The Art Collectors
Postpainting
Circa 2025
In Art Collectors, the opulence of the frame suffocates the scream of the content. Here, in this exquisite sarcophagus of velvet couches and crystal flutes, the dead toast to the decay of meaning. A magnificent gold frame entombs a vision of desolation — a graffiti-scarred wall, a wasteland littered with the residue of human failure, watched silently by skeletons in tailored suits. These are not mere remnants of life, but the final arbiters of taste in a world that has long since forgotten how to feel.
The painting within the painting mocks the sanctity of the gallery. What is displayed is not art as celebration, but art as autopsy. And the collectors, eternal and skeletal, are not innocent spectators. They are complicit gods, inheritors of a culture they annihilated through acquisition. Their refined setting — chandeliers, gold leaf, wine — is not a contrast but a camouflage, a final aesthetic ritual performed over the corpse of civilization. They are Nietzsche’s last men, not blinking but grinning, sipping their ruin in crystal glasses.

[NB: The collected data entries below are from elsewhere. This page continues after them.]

Relaxed point defects in CsAlSi2Sb4Se12 (P-42c)

Each is one defect in a periodic cell, named by the atoms that it adds and removes. Nearby atoms may have rearranged, and its site needn't be the most stable one. Unless it was free, the lattice is the bulk crystal's, which may come from another functional.

One Sb vacancy (Al4Cs4Sb15Se48Si8, charge -2, atomic moments summing to 0.6 μB), loosely relaxed in r2SCAN+rVV10:
79
Lattice="0 10.6828 -10.2766 10.6828 0 -10.2766 -10.6828 0 -10.2766" pbc="T T T"
Se 1.627 9.54 -27.075
Al 0.049 10.657 -25.671
Sb 2.486 7.793 -25.364
Se 4.391 9.387 -24.654
Se -1.038 9.056 -24.258
Si -5.301 8.013 -23.118
Cs 0.166 5.405 -23.024
Se 3.844 6.701 -22.06
Se 0.874 8.852 -21.742
Se -4.217 9.395 -21.665
Se 6.486 9.392 -21.748
Sb 2.396 2.947 -20.776
Sb -2.255 7.852 -20.767
Al -0.044 10.66 -20.518
Sb -7.772 8.293 -20.304
Se -1.277 4.213 -19.473
Se 1.212 6.379 -19.538
Se 1.633 1.078 -19.171
Se 9.08 9.583 -19.167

We are reminded that art history is not written in pigment, but in power. The gallery is the new necropolis. The work asks: who gets to frame catastrophe? Who profits from rubble? When the apocalypse becomes collectible, the collector becomes the final tyrant of meaning.
This is not post-apocalyptic. It is post-truth, post-human — postpainting. And in this luxurious tomb, all that remains is to laugh, drink, and hang the horror on the wall.